Forget NLI, Use a Dictionary: Zero-Shot Topic Classification for Low-Resource Languages with Application to Luxembourgish
Fred Philippy, Shohreh Haddadan, Siwen Guo
TL;DR
The paper tackles zero-shot topic classification in low-resource languages by replacing NLI-based transfer with a dictionary-driven approach for Luxembourgish. It introduces two dataset variants, LETZ-SYN and LETZ-WoT, derived from a public dictionary to support zero-shot classification with a simple entailment framework. Empirical results show that models trained on the dictionary-based data outperform NLI-based baselines, especially in low-resource settings, and achieve comparable or better performance with far fewer labeled examples.

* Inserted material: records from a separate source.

Approximate values from a learned model for possibly hypothetical materials (not calculations)

[ML-DFT-HSE06] CrTaO4 (Cmmm): electronic permittivity = 5.02
[ML-r2SCAN+rVV10 with HSE06 band edges] single-layer WSe2 in contact with ZrSiS (remark: this method failed a lab check): electron barrier = 1.35 eV
[an ML model of the study of adsorption in HSE06 (starting from r2SCAN's structures)] SrAu6 (I4/mmm), (001) surface: adsorption energy of OH by HSE06 = 0.10 eV
[ML-r2SCAN+rVV10] B2 TiRe (111) with a tetragonal CdSiAs2 (101) overlayer (remark: this method failed a lab check): work of separation = 3.18 J/m²
[ML-DFT-HSE06] tetragonal Cs2Cu2P2PbCl8 (#96): electronic permittivity = 3.60
[ML-r2SCAN+rVV10 with HSE06 band edges] orthorhombic Ca5Sn2As6 (#55), Al_Sn, growth conditions giving the lowest defect formation energy (remark: further charges may be stable): formation energy with Fermi level in mid gap = -0.10 eV
[ML-DFT-r2SCAN] amorphous SiO2/HfO2 with a mixed-oxide dipole layer (50% Ho, 50% Ta) (remark: a learned potential made the glass; this method failed a lab check; the HfO2 is largely crystalline): threshold shift = -0.150 V
[ML-DFT-HSE06] Zr4GeC3 (P63/mmc): estimated band gap = 0.00 eV
[ML-DFT-r2SCAN] tetragonal ThRhIn (#107): estimated band gap = 0.00 eV
[ML-r2SCAN with HSE06 band edges] monoclinic Li3Si5Ge4SbO21 (#15), Au_O (remark: further charges may be stable): transition level above valence band (0/-1) = 2.58 eV
[ML-DFT-r2SCAN] triclinic Na7Nb8O24 (#1): bulk modulus = 108 GPa
[ML-DFT-r2SCAN] tetragonal Li12Ca3Mg9P4N8 (#85), temperature: 300: mean lattice thermal conductivity with one isotope of each element at 300 K by the Boltzmann equation in r2SCAN = 3.7 W/(m K)
[ML-r2SCAN+rVV10 with HSE06 band edges] rock-salt PaAs (100) contact on cubic CuBr (100) (remark: this method failed a lab check): electron barrier = 0.78 eV
[ML-DFT-r2SCAN] rhombohedral ZrSn(GeO3)2 (#148): shear modulus = 27.4 GPa
[ML-DFT-HSE06] tetragonal Y2Hf2O5S2 (#139), V_S (remark: further charges may be stable): transition level above valence band (+1/0) = 2.64 eV
[ML-DFT-PBEsol] orthorhombic GdGa2Ag2Mo6Au (#63), neutral V_Au, Au-rich chemical potentials: formation energy = 1.83 eV
[ML-DFT-r2SCAN] cubic Cs12RbTe3Pt4 (#225): electronic permittivity by r2SCAN = 4.80
[ML-r2SCAN+rVV10] PbSn3Se4 (Pm-3m), Pb and Sn on each other's sites, charge: 0: energy to exchange two nearby atoms = -0.08 eV
[ML-DFT-r2SCAN] Hf59Fe37Al4 amorphous alloy (at.%) (remark: a learned potential made the glass; the modulus is about 15% above a fully relaxed glass's): Young's modulus = 94 GPa
[ML-r2SCAN+D3] amorphous Si12Ge16As4Se68 (remark: a learned potential made the glass): formation energy = -0.23 eV/atom
[ML-DFT-r2SCAN] NdTlI3BrO13 (I41/a), at 300 K: isotopically pure lattice thermal conductivity = 0.96 W/(m K)
[ML-r2SCAN+U] tetragonal RaLaMn2O6 (#123): estimated band gap = 0.00 eV
[ML-HSE06+SOC] Al0.75Ga0.25As/Si on Ge(001) (remark: this method failed a lab check): hole barrier from the first layer into the second = -0.33 eV
[ML-DFT-r2SCAN] a-W33Si67 (at.%) (remark: a learned potential made the glass; the modulus is about 15% above a fully relaxed glass's): Young's modulus = 173 GPa
[ML-DFT-r2SCAN] triclinic V2Ni8Pd (#2): plasma frequency = 2.57 eV
[ML-DFT-HSE06] orthorhombic BiNb3O9 (#20), (010) surface, from the bulk band edges: ionization energy = 8.19 eV
[ML-r2SCAN+U+rVV10] trigonal Ni2HfRuCl12 (#149): estimated band gap = 0.52 eV
[ML-r2SCAN+rVV10] monolayer Bi2Te3 on Pd(111): unrelaxed work of separation = 1.86 J/m²
[ML-HSE06+SOC] InxGa1−xP (x = 0.5)/GaAs1−xSbx (x = 0.25) heterojunction grown on GaAs(001) (remark: this method failed a lab check): electron barrier from the first layer into the second = -0.14 eV
[ML-r2SCAN+U] monoclinic MnGeF6 (#4): estimated band gap = 3.92 eV
[ML-DFT-HSE06] monoclinic Ca2MoO5 (#14) (remark: without LO-TO splitting): highest zone-center phonon = 909 cm⁻¹
[ML-r2SCAN with HSE06 band edges] WSi2 contact on 3C-SiC (110) (remark: this method failed a lab check): electron barrier = 0.62 eV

The approach demonstrates strong potential for generalization to other languages where dictionaries are available, offering a practical path to enhanced semantic classification in data-scarce environments.
Abstract
In NLP, zero-shot classification (ZSC) is the task of assigning labels to textual data without any labeled examples for the target classes. A common method for ZSC is to fine-tune a language model on a Natural Language Inference (NLI) dataset and then use it to infer the entailment between the input document and the target labels. However, this approach faces certain challenges, particularly for languages with limited resources. In this paper, we propose an alternative solution that leverages dictionaries as a source of data for ZSC. We focus on Luxembourgish, a low-resource language spoken in Luxembourg, and construct two new topic relevance classification datasets based on a dictionary that provides various synonyms, word translations and example sentences. We evaluate the usability of our dataset and compare it with the NLI-based approach on two topic classification tasks in a zero-shot manner. Our results show that by using the dictionary-based dataset, the trained models outperform the ones following the NLI-based approach for ZSC. While we focus on a single low-resource language in this study, we believe that the efficacy of our approach can also transfer to other languages where such a dictionary is available.